In this case, the WHERE clause is almost certainly what you mean so you should use it.
Secondly there is actually difference in the result in the case that you use a LEFT JOIN instead of an INNER JOIN. If you include the second condition as part of the join, you will still get a result row if the condition fails - you will get values from the left table and nulls for the right table.

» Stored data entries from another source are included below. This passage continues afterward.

First-principles data

cubic BeGa2O4 (#227)
functional: DD-RSH-CAM with spin-orbit coupling
theoretical DD-RSH-CAM direct–fundamental gap difference Eg,dir − Eg: 0.02 eV

Ti2OsIr2Ge2 (R3m)
functional: DD-RSH-CAM with spin-orbit coupling
theoretical DD-RSH-CAM direct–fundamental gap difference Eg,dir − Eg: 0.49 eV

orthorhombic K2CdTe2 (#72)
functional: DD-RSH-CAM with spin-orbit coupling
theoretical DD-RSH-CAM direct–fundamental gap difference Eg,dir − Eg: 0.00 eV

orthorhombic Li2Ge2O5 (#37)
functional: DD-RSH-CAM with spin-orbit coupling
theoretical DD-RSH-CAM direct–fundamental gap difference Eg,dir − Eg: 0.12 eV

monoclinic Cu2HgZn5Al2Te10 (#5)
functional: DD-RSH-CAM with spin-orbit coupling
theoretical DD-RSH-CAM direct–fundamental gap difference Eg,dir − Eg: 0.00 eV

trigonal BaMg2Sb2 (#164)
functional: DD-RSH-CAM with spin-orbit coupling
theoretical DD-RSH-CAM direct–fundamental gap difference Eg,dir − Eg: 0.80 eV

tetragonal BeZn2Si3As6 (#122)
functional: DD-RSH-CAM with spin-orbit coupling
theoretical DD-RSH-CAM direct–fundamental gap difference Eg,dir − Eg: 0.00 eV

MgSiO3 ilmenite
functional: DD-RSH-CAM
theoretical DD-RSH-CAM direct–fundamental gap difference Eg,dir − Eg: 0.08 eV

orthorhombic Sc2TeSe2 (#71)
functional: DD-RSH-CAM with spin-orbit coupling
theoretical DD-RSH-CAM direct–fundamental gap difference Eg,dir − Eg: 0.83 eV

cubic Sr2HfSiO6 (#225)
functional: DD-RSH-CAM with spin-orbit coupling
theoretical DD-RSH-CAM direct–fundamental gap difference Eg,dir − Eg: 0.00 eV

orthorhombic SrIn2S4 (#70)
functional: DD-RSH-CAM with spin-orbit coupling
theoretical DD-RSH-CAM direct–fundamental gap difference Eg,dir − Eg: 0.02 eV

monoclinic K2HgCdF6 (#14)
functional: DD-RSH-CAM with spin-orbit coupling
theoretical DD-RSH-CAM direct–fundamental gap difference Eg,dir − Eg: 0.00 eV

If you include the condition as part of the WHERE clause and that condition fails, you won't get the row at all.
Here is an example to demonstrate this.
Query 1 (WHERE):
SELECT DISTINCT field1
FROM table1 cd
LEFT JOIN table2
ON cd.Company = table2.Name
WHERE table2.Id IN (2728);
Result:
field1
200
Query 2 (AND):
SELECT DISTINCT field1
FROM table1 cd
LEFT JOIN table2
ON cd.Company = table2.Name
AND table2.Id IN (2728);
Result:
field1
100
200
Test data used:
CREATE TABLE table1 (Company NVARCHAR(100) NOT NULL, Field1 INT NOT NULL);
INSERT INTO table1 (Company, Field1) VALUES
('FooSoft', 100),
('BarSoft', 200);
CREATE TABLE table2 (Id INT NOT NULL, Name NVARCHAR(100) NOT NULL);
INSERT INTO table2 (Id, Name) VALUES
(2727, 'FooSoft'),
(2728, 'BarSoft');
SQL comes from relational algebra.
One way to look at the difference is that JOINs are operations on sets that can produce more records or less records in the result than you had in the original tables. On the other side WHERE will always restrict the number of results.
The rest of the text is extra explanation.
For overview of join types see article again.
When I said that the where condition will always restrict the results, you have to take into account that when we are talking about queries on two (or more) tables you have to somehow pair records from these tables even if there is no JOIN keyword.
So in SQL if the tables are simply separated by a comma, you are actually using a CROSS JOIN (cartesian product) which returns every row from one table for each row in the other.
And since this is a maximum number of combinations of rows from two tables then the results of any WHERE on cross joined tables can be expressed as a JOIN operation.
But hold, there are exceptions to this maximum when you introduce LEFT, RIGHT and FULL OUTER joins.
LEFT JOIN will join records from the left table on a given criteria with records from the right table, BUT if the join criteria, looking at a row from the left table is not satisfied for any records in the right table the LEFT JOIN will still return a record from the left table and in the columns that would come from the right table it will return NULLs (RIGHT JOIN works similarly but from the other side, FULL OUTER works like both at the same time).
Since the default cross join does NOT return those records you can not express these join criteria with WHERE condition and you are forced to use JOIN syntax (oracle was an exception to this with an extension to SQL standard and to = operator, but this was not accepted by other vendors nor the standard).
Also, joins usually, but not always, coincide with existing referential integrity and suggest relationships between entities, but I would not put as much weight into that since the where conditions can do the same (except in the before mentioned case) and to a good RDBMS it will not make a difference where you specify your criteria.
The join is used to reflect the entity relations
the where clause filters down results.
So the join clauses are 'static' (unless the entity relations change), while the where clauses are use-case specific.
There is no difference. "ON" is like a synonym for "WHERE", so t he second kind of reads like:
JOIN table2 WHERE cd.Company = table2.Name AND table2.Id IN (2728)
There is no difference when the query optimisation engine breaks it down to its relevant query operators.